WHAT TO DO:
Write out only the opening lines of the entries, through the line with "59 GPa | - |".

=== SOURCE DATA ===

Computed values

| crystal | space group | case | theory | remark | result | measured |
|---|---|---|---|---|---|---|
| scandium indium nitride ScInN$_{2}$ | P4/mmm | (110) surface, slab thickness = 9.2 Å | hybrid DFT (HSE06) | - | CBM depth below vacuum 3.43 eV | - |
| Hf1 N2 O1 Ti2 | I4mm | (110) surface, slab thickness = 6.5 Å | DFT (PBE) | doubtful: it includes the strain energy of another functional's geometry | surface energy 1.21 J/m2 | - |
| GaAl4Sb5 | Imm2 | - | DFT (LDA) | doubtful: it includes the strain energy of another functional's geometry | formation enthalpy -0.13 eV/atom | - |
| As5 Ga6 P1 | P3m1 | - | GFN1-xTB (tight binding) | - | compression modulus 59 GPa | - |
| α-Li$_{2}$O | - | (111) surface, slab thickness = 15.9 Å | DFT (r2SCAN) | - | ionization energy 4.14 eV | - |
| In4Te2SeS | Pm | sheet, 1 layer | PBE+D3(BJ) | - | theoretical energy band gap 1.00 eV | - |
| thortveitite-type Cd$_{2}$As$_{2}$O$_{7}$ | - | (110) surface, slab thickness = 16.7 Å | DFT (PBE) | - | ionization energy 7.25 eV | - |
| Fe-Pt-Ni compound FePt$_{2}$Ni | Pmmm | (110) surface, slab thickness = 4.3 Å | DFT (PBEsol) | - | surface energy 2.02 J/m2 | - |
| wurtzite CdSe | P6$_{3}$mc | (10-10) surface, slab thickness = 7.4 Å | HSE06@PBE | - | theoretical smallest valence-to-conduction band gap at the same k-point 2.127 eV | bulk CdSe (hexagonal, P63mc): band gap 1.7 eV |
| Ge3 N8 Si3 | Cc | Al$_{Ge}$ defect (site 3 of 3), 1/6 substitution | DFT (PBE) | - | substitutional energy -1.22 eV | - |
| scandium aluminum oxide ScAl$_{3}$O$_{6}$ | R3 | V$_{O}^{0}$ defect (site 2 of 2), 40-site supercell | DFT (PBE) | - | average outward breathing displacement of the defect's nearest neighbours -0.044 Å; maximum host-atom displacement 0.113 Å | - |
| r-BN | - | nanosheet, 1 monolayer | optB86b-vdW | - | CBM depth below vacuum 1.73 eV | BN (cubic, F-43m): electron affinity -0.3 eV |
| crystal | symmetry | theory | remark | result | experiment |
|---|---|---|---|---|---|
| sodium magnesium trifluoride (NaMgF3) | Cmcm, #63 | PBEsol | - | minimum optical phonon frequency ω_min at the Γ point (imaginary modes negative) 103.7 1/cm; relative permittivity εr (electronic contribution, averaged over directions) 1.977; mean long-wavelength refractive index 1.406 | NaMgF3 (neighborite, Pnma): refractive index = 1.364 (at 589 nm, mean index) |
| half-Heusler TaFeSb | - | r2SCAN | - | minimum optical phonon frequency ω_min at the Γ point (imaginary modes negative) 181.9 1/cm | - |
| Ir1 O6 Ru1 V2 | R3, #146 | PET-OMat-S (machine-learned potential) | - | minimum optical phonon frequency ω_min at the Γ point (imaginary modes negative) 172.6 1/cm | - |
| PrB6 | Pm-3m | PBEsol | not the ground state | minimum optical phonon frequency ω_min at the Γ point (imaginary modes negative) 168.5 1/cm | - |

Simulation summary

| formula | system | method | remark | Arrhenius activation energy of the reaction from the adsorbed state (250 °C) [eV] | log10 of the rate constant of the reaction from the adsorbed state in s⁻¹ (250 °C) |
|---|---|---|---|---|---|
| amorphous SiO2 with 4.1 OH per nm² | reaction O-H* + Ru(acac)3 → O-Ru(acac)2* + Hacac (Ru(acac)3 = tris(acetylacetonato)ruthenium) at a full inhibitor layer of (dimethylamino)trimethylsilane (bound by SiMe3(NMe2) + H* → SiC3H9* + C2H7N; 2.8 per nm²), less one molecule per cell,, 1.45 nm² cell, gas at 10 Pa | transition-state theory on optB88-vdW//r2SCAN+rVV10 | not checked against measurements; crowded by its periodic images; from a constrained structure, not a true saddle; one patch of a glass that a learned potential made; the slab has a lower form; the top may be a constrained point on the way into the layer; with estimated vibrations | 1.83 | -7.1 |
Simulation summary

Sc$_{8}$Se (space group P-62m, no. 189), neutral scandium interstitial (Sc$_\text{i}$), 27-atom supercell, Se-rich conditions by HSE06 (remark: doubtful: it includes the strain energy of another functional's geometry) => formation enthalpy 3.64 eV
CaZr₂Ru₂ [#139]; rev-vdW-DF2; mean atomic volume: 22 A^3/atom
NaCuS [F-43m]; PBEsol+D3(BJ); mean atomic volume: 16 A^3/atom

Calculated properties

formula, space group, system, functional, volume per atom [Å³/atom], observed
Ag2HgSiS2Se2, "C2, No. 5", -, PET-OMat-S (machine-learned potential), 25, -
Cu5NiCo2, "I4/mmm, No. 139", -, r²SCAN, 11, -
PbSi4C5, "I-4, No. 82", -, GGA-PBEsol, 12, -
Al6P5As, "C222, No. 21", pressurized to 3 GPa, GFN1-xTB (tight binding), 21, -
SrAl2TiO6, R-3, -, GGA-PBEsol, 13, -
Mg3CuS3Se, "Cm, No. 8", -, r²SCAN, 22, -
zircon-type ScVO4, I41/amd, -, MACE-MPA-0 (machine-learned potential), 12, "volume = 11.79 Å³/atom (296 K, diffraction)"
ZnScS2, "R-3m, No. 166", -, GGA-PBEsol, 17, -
K4Li4TeSe3, "Pm, No. 6", -, PET-OMAD-S (machine-learned potential), 24, -
In4AlGaAs4Sb2, "P1, No. 1", -, PET-OMAD-S (machine-learned potential), 28, -
Ti2NbSi2, "P4/mbm, No. 127", -1.5% axial strain in the [110] direction, GGA-PBEsol, 15, -
tetradymite-type Bi2Te2Se, -, -, HSE06+D3(BJ), 31, -
TiPdPtGa, "F-43m, No. 216", -, r²SCAN, 15, -
TaW2Nb, "Pm, No. 6", -, PET-OMAD-S (machine-learned potential), 17, -
wurtzite-stannite Cu2CdSiSe4, -, +2% axial strain in the [010] direction, SevenNet-l3i5 (machine-learned potential), 23, -
Mg3ZnO4, R-3m, -1% uniaxial strain along [0001], GGA-PBEsol, 9, -
CuPt-ordered Ga2PAs, "R3m, No. 160", ε_biax = +1% in the (0001) plane, GGA-PBEsol, 22, -
LiBiOSe, "P4/nmm, No. 129", -, AM05+SOC, 18, -
full-Heusler Ba2AuSb, -, ε_biax = +3% in the (001) plane, TM, 35, -
CsNO2, Imm2, -, rVV10, 24, -
Sr3PbS4, "Pmmm, No. 47", -, GGA-PBEsol, 26, -
Cd4Cu4As3P, "I4mm, No. 107", -, HSE, 18, -
BaFeRhP2, "I-4m2, No. 119", -, HSE, 19, -
Ti3TeSe, Cmcm, -, r2SCAN+D3(BJ), 20, -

crystal, system, method, remark, result
reduced-density amorphous InGaZnO₄ (ρ = 4.75 g cm⁻³), "O atom (bonded to 1 Ga and 2 Zn; 3.24 Å from the defect) at an O vacancy (charge +2; the missing O was bonded to 1 In, 1 Ga and 1 Zn; nearest metals In at 2.4 Å, Zn at 2.5 Å, Ga at 3.0 Å, Ga at 3.4 Å and Zn at 3.8 Å)", r2SCAN meta-GGA, such values missed their lab check; a learned potential made the glass; includes a lasting rearrangement of the glass, quadrupole coupling C_Q of ¹⁷O 4.95 MHz; field-gradient asymmetry η 0.16
amorphous SiO2 with 4.1 OH per nm², "reaction [C7H17NO2Si]H* + Ru(EtCp)2 → [C7H17NO2Si]Ru(EtCp)* + EtCpH (Ru(EtCp)2 = bis(ethylcyclopentadienyl)ruthenium) at a full inhibitor layer of (3-aminopropyl)triethoxysilane (bound by APTES + H* → SiC7H18NO2* + C2H6O; 1.4 per nm²), 1.45 nm² cell", r2SCAN+rVV10, not checked against measurements; one patch of a glass that a learned potential made; the slab has a lower form, reaction energy (from the separated reactants to the adsorbed products) 1.39 eV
1. orthorhombic SiAs2 (Pbam), Te on As's site, site 4h at 0.1 0.61 0.5, in the growth that favours it most: r2SCAN+rVV10 with HSE06 band edges (remark: further charges may be stable) formation energy in the +1 charge state with the Fermi level at the valence band maximum -0.07 eV, formation energy in the 0 charge state with the Fermi level at the valence band maximum 0.95 eV, formation energy in the -1 charge state with the Fermi level at the valence band maximum 2.71 eV
2. hafnium silicate (HfSiO4) (I4_1/amd, No. 141), P–P defect pair (PSi–PSi): r²SCAN metastable trap level Et − Ev (+2/+1) 5.46 eV, metastable trap level Et − Ev (+1/0) 3.74 eV, metastable trap level Et − Ev (0/-1) 5.49 eV, metastable trap level Et − Ev (-1/-2) 4.80 eV, metastable trap level Et − Ev (-2/-3) 5.78 eV
3. Ta3S5(100) (P1, No. 1), terminated by S over TaS, S, S, Ta and TaS and, on the other side, terminated by Ta over S, S, TaS, S and TaS: r²SCAN mean surface excess energy per unit area 0.98 J/m², mean tensile surface stress averaged over in-plane directions 0.9 N/m
4. BaZn2O3 (Immm, No. 71), Fe on the Zn site (FeZn): HSE06 trap level Et − Ev (+2/+1) 0.14 eV, trap depth Ec − Et (+2/+1) 3.01 eV, trap level Et − Ev (+1/0) 2.16 eV, trap depth Ec − Et (+1/0) 0.99 eV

{"formula": "Fe₃CoNi₂", "sg": "P4/mmm", "case": "substitutional zinc impurity at the nickel site (Zn_Ni), 25% Zn substitution", "xc": "DFT-PBEsol", "DOS near EF (about ±0.4 eV) [states/eV per atom]": 1.073, "spin polarisation of the electronic states near the Fermi level [%]": -27.78, "net spin magnetisation per cell [Bohr magnetons]": 19.04, "largest single-site spin moment (m_max) [Bohr magnetons]": 2.485}
{"formula": "ordered In₀.₅Ga₀.₅Se", "sg": "P4/mmm", "case": "substitutional arsenic impurity at the selenium site (As_Se) (next to 2 Ga and 4 In), 1 out of 16", "xc": "DFT (r2SCAN)", "DOS near EF (about ±0.4 eV) [states/eV per atom]": 0.346}
{"formula": "Si₆C₅Ge", "sg": "Pmm2", "case": "neutral carbon-site vacancy (V_C) (site 1 of 3), cell size N_atoms = 48", "xc": "r2SCAN+rVV10", "DOS near EF (about ±0.4 eV) [states/eV per atom]": 0.081}
{"formula": "Ag₆AsPO₈", "sg": "P23", "xc": "DFT-PBEsol", "remark": "doubtful", "DOS near EF (about ±0.4 eV) [states/eV per atom]": 0.073}
{"formula": "NbMoSe₂S₂", "sg": "P-6m2", "xc": "DFT (LDA)", "DOS near EF (about ±0.4 eV) [states/eV per atom]": 0.399}
{"formula": "Ni2CuAl3", "sg": "Cmmm", "case": "neutral Cu vacancy, 24-atom cell", "xc": "DFT-PBE", "DOS near EF (about ±0.4 eV) [states/eV per atom]": 0.322}
{"formula": "ZrTa₂C₃", "sg": "C2/m", "case": "substitutional scandium impurity at the zirconium site (Sc_Zr), 25% Sc substitution", "xc": "DFT-PBE", "DOS near EF (about ±0.4 eV) [states/eV per atom]": 0.270}
{"formula": "ordered Ga₀.₅In₀.₅P", "sg": "C2/m", "case": "substitutional arsenic impurity at the phosphorus site (As_P), 1 out of 18", "xc": "DFT-PBE", "DOS near EF (about ±0.4 eV) [states/eV per atom]": 0.466}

α-Nb₂C (No. 62) | PBEsol | compression modulus 240 GPa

rock-salt SnTe (Fm-3m) (+0.75% biaxial strain in the (0001) plane) was studied in PBE, where its energy relative to the unstrained cell equals 0.462 meV/atom and its mean in-plane stress, positive in tension equals 0.381 GPa.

| formula | space group | system | theory | remark | result | experimental value |
|---|---|---|---|---|---|---|
| V3Sn5Ge | C2 | - | BLYP | doubtful: it includes the strain energy of another functional's geometry | energy of formation 0.43 eV/atom | - |
| As5Ga3In5Sb3 | Cm | - | SCAN+rVV10 | - | calculated gap between filled and empty levels 0.000 eV | - |
| AgN2NaO4 | Fdd2 | - | HSE06 | - | calculated smallest direct gap 3.839 eV | - |
| chalcopyrite BeGeN2 | - | (1 1 0) facet, t_film = 5.9 Å | HSE12 | - | calculated smallest direct gap 3.866 eV | bulk BeGeN2 (Pmc21): band gap = 4.9 eV (powder, diffuse reflectance) |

First-principles data

Formula & Symmetry & Functional & Result & measured \\
\hline
AgK$_2$S$_4$V & Fddd, no. 70 & vdW-DF3-opt2 & V/N 25 Å^3/atom & volume 26.18 Å³/atom (diffraction) \\
CaC2 & I4/mmm & optB86b-vdW & enthalpy of formation -0.1 eV atom⁻¹ & formation enthalpy -14.1 kcal/mol (tetragonal) \\
β-pyrochlore CsO$_6$Os$_2$ & - & vdW-DF3-opt2 & longitudinal sound speed 5.79 km/s; transverse sound velocity 3.36 km/s; Debye temperature (Θ$_D$) 453 K & Debye temperature 232 K (β-pyrochlore) \\
dodecacalcium hepta-aluminate (Ca$_{12}$Al$_{14}$O$_{33}$) & I$\bar{4}$, no. 82 & vdW-DF2 & V/N 15 Å^3/atom & - \\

DFT results

crystal, symmetry, system, functional, remark, calculated bandgap energy [eV], experimental value
trigonal Mo4AsP7, "P3m1, no. 156", -, DFT (LDA), -, 0.00, -
trigonal TaCrAs2, "P-3m1, no. 164", -, hybrid DFT (HSE06), -, 0.00, -
Ba6PtAg, Amm2, on the lattice of Ca6PtAg, AM05, -, 0.00, -
tetragonal cadmium diphosphide, -, -, HSE12+SOC, -, 2.38, "band gap = 2.02 eV (single crystal, 293 K)"
BSe, R3m, -, GW (G₀W₀@r2SCAN), -, 2.92, -
orthorhombic AuLaBaS3, "Cmcm, no. 63", keeping the BaLaAgS3 lattice, DFT-PBEsol, -, 1.65, -
trigonal Zn2HgCd3Te6, "P3m1, no. 156", at p = 1 GPa, HISS+SOC, -, 1.17, -
hexagonal Al2PtHf6, "P-62m, no. 189", -3% isotropic strain within the (11-20) plane, HISS, -, 0.00, -
monoclinic Ni2RuMo, "C2/m, no. 12", -, hybrid DFT (HSE06), -, 0.00, -
orthorhombic AlGa3As2Sb2, "Pmm2, no. 25", -0.8% isotropic strain within the (100) plane, TPSSh, -, 0.81, -
Cd2HfO4, C2/m, -, hybrid DFT (HSE06), -, 3.27, -
tetragonal Al2PtNi, "I-4m2, no. 119", -, HSEsol, -, 0.00, -
Ag2CdZrS4, I-42m, -0.5% biaxial strain in the (100) plane, mBEEF, -, 1.68, -
orthorhombic BiNbO4 (bismuth niobate), "Cmc2_1, no. 36", "+2.25% [010] uniaxial strain, lateral dimensions fixed", hybrid DFT (HSE06), -, 3.69, unstrained BiNbO4 (phase not stated): band gap = 2.6 eV
monoclinic Ag3C3N3TeS2, "Cm, no. 8", -, MVS, -, 3.01, -
orthorhombic TaGa2AsO8, "Cmmm, no. 65", -1.2% isotropic strain within the (010) plane, DFT (LDA), -, 1.16, -
TaNi3, Pmmn, -, hybrid DFT (HSE06), -, 0.00, -
trigonal Cd2MgS3, "P-3m1, no. 164", -1% isotropic strain within the (0001) plane, HLE17, -, 1.79, -
monoclinic PbSnBa2O6, "C2/m, no. 12", "+2% [100] uniaxial strain, lateral dimensions fixed", vdW-DF-cx, -, 0.36, -
MnNbAl, P63/mmc, on the lattice of TiNbAl, HSEsol, -, 0.00, -
orthorhombic Al2CuIrAg2, "F222, no. 22", keeping the Ru2IrCuAl2 lattice, DFT-PBEsol, -, 0.00, -
rhombohedral Ag3Co3O4, "R-3m, no. 166", -, hybrid DFT (HSE06), not the ground state, 0.00, -
orthorhombic Sr4TeSe3, "Pmmm, no. 47", -, DFT-PBEsol, -, 1.79, -
monoclinic Pb2K2Se3, "C2/m, no. 12", -, hybrid DFT (HSE06), -, 1.82, -
tetragonal Ca4GeSe5, "I4, no. 79", -, HISS+SOC, -, 3.15, -
cubic RhSbS, "P2_13, no. 198", -, DD-r2SCANH, -, 1.38, -
tetragonal MoRb2F4Br2, "I4/mmm, no. 139", -, HISS, -, 3.61, -
rhombohedral Rh3La2Ge, "R-3m, no. 166", -, DFT-PBEsol, -, 0.00, -
tetragonal WZr4, "I4/m, no. 87", keeping the Ta4W lattice, DFT-PBEsol, -, 0.00, -
Tl2H2I3Br, Fmm2, +1% biaxial strain in the (001) plane, HISS, -, 3.05, -
tetragonal In2Te5 (diindium pentatelluride), "I4/m, no. 87", -, hybrid DFT (HSE06), -, 1.68, -
monoclinic Al2NaKPo3Te, "C2, no. 5", -, DFT-PBEsol, -, 1.06, -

According to BEEF-vdW, on RPBE's structures, the (211) tetragonal CaPd4Si2 surface [No. 136] (slab: large) has a BEEF-vdW oxygen adsorption energy E_ads of -1.40 eV.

First-principles data

At the HSE06 hybrid DFT level, substitutional N on the O site in α-quartz SiO2 (ground-state structure at each charge state q) (remark: not checked against measurements) shows a V_rel (q = 0) of 2.6 Å^3.

According to DFT (PBEsol), the Pd interstitial in GaN (ground-state configuration along the migration path) (remark: a rival form or path lies close; not checked against measurements) has a relaxation volume for q = +2, E_F at the VBM of 19.2 Å^3 and a relaxation volume in charge state +2 with the Fermi level at the conduction band minimum of 30.4 Å^3.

amorphous Si52Mg25P23 oxide by r2SCAN+rVV10 (remark: a learned potential made the glass) -> ρ 2.425 g/cc, modulus of elasticity in tension 63.5 GPa, ⟨CN_cation⟩ 4.14, average bond length d_avg 1.708 angstrom, formation energy per atom -2.82 eV/atom
amorphous Al54K25Si16Sr5 oxide by r2SCAN+rVV10 (remark: a learned potential made the glass) -> ρ 2.588 g/cc, modulus of elasticity in tension 60.8 GPa, ⟨CN_cation⟩ 4.94, average bond length d_avg 2.209 angstrom, formation energy per atom -3.01 eV/atom
a-Co82Hf18 by DFT-r2SCAN (remark: a learned potential made the glass) -> ρ 10.61 g/cc, mean coordination number 12.5, average bond length d_avg 2.621 angstrom, formation energy per atom -0.0542 eV/atom
a-Co33W67 by DFT-r2SCAN (remark: a learned potential made the glass) -> ρ 16.47 g/cc, mean coordination number 12.6, average bond length d_avg 2.757 angstrom, formation energy per atom 0.339 eV/atom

Nb2 Se1 (P4/nmm)
functional: r2SCAN+rVV10
permittivity at 633 nm (ε1): 0.75
permittivity at 633 nm (ε2): 19

F1 Li1 Nb2 O6 Sr1 (I-4m2)
functional: r2SCAN shifted to the HSE06 gap
refractive index at long wavelengths: 1.95
electronic permittivity: 3.78
refractive index at 589 nm: 1.99
birefringence at long wavelengths: 0.014
birefringence at 589 nm: 0.032
Abbe number: 28

Tb10Mn13C18 (I-43m)
functional: r2SCAN
remark: metallic, and in good metals electrons carry most of the heat
bulk over shear modulus: 1.46
longitudinal sound speed: 5.89 km/s
transverse sound speed: 3.52 km/s
mean sound speed: 3.90 km/s
Debye temperature: 495 K
minimum lattice thermal conductivity: 1.3 W/(m K)

Br5 K1 Rb2 Zn1 (I4/mcm)
functional: HSE06
calculated band gap: 4.8 eV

===

WRITTEN SOLUTION:
Computed values

| crystal | space group | case | theory | remark | result | measured |
|---|---|---|---|---|---|---|
| scandium indium nitride ScInN$_{2}$ | P4/mmm | (110) surface, slab thickness = 9.2 Å | hybrid DFT (HSE06) | - | CBM depth below vacuum 3.43 eV | - |
| Hf1 N2 O1 Ti2 | I4mm | (110) surface, slab thickness = 6.5 Å | DFT (PBE) | doubtful: it includes the strain energy of another functional's geometry | surface energy 1.21 J/m2 | - |
| GaAl4Sb5 | Imm2 | - | DFT (LDA) | doubtful: it includes the strain energy of another functional's geometry | formation enthalpy -0.13 eV/atom | - |
| As5 Ga6 P1 | P3m1 | - | GFN1-xTB (tight binding) | - | compression modulus 59 GPa | - |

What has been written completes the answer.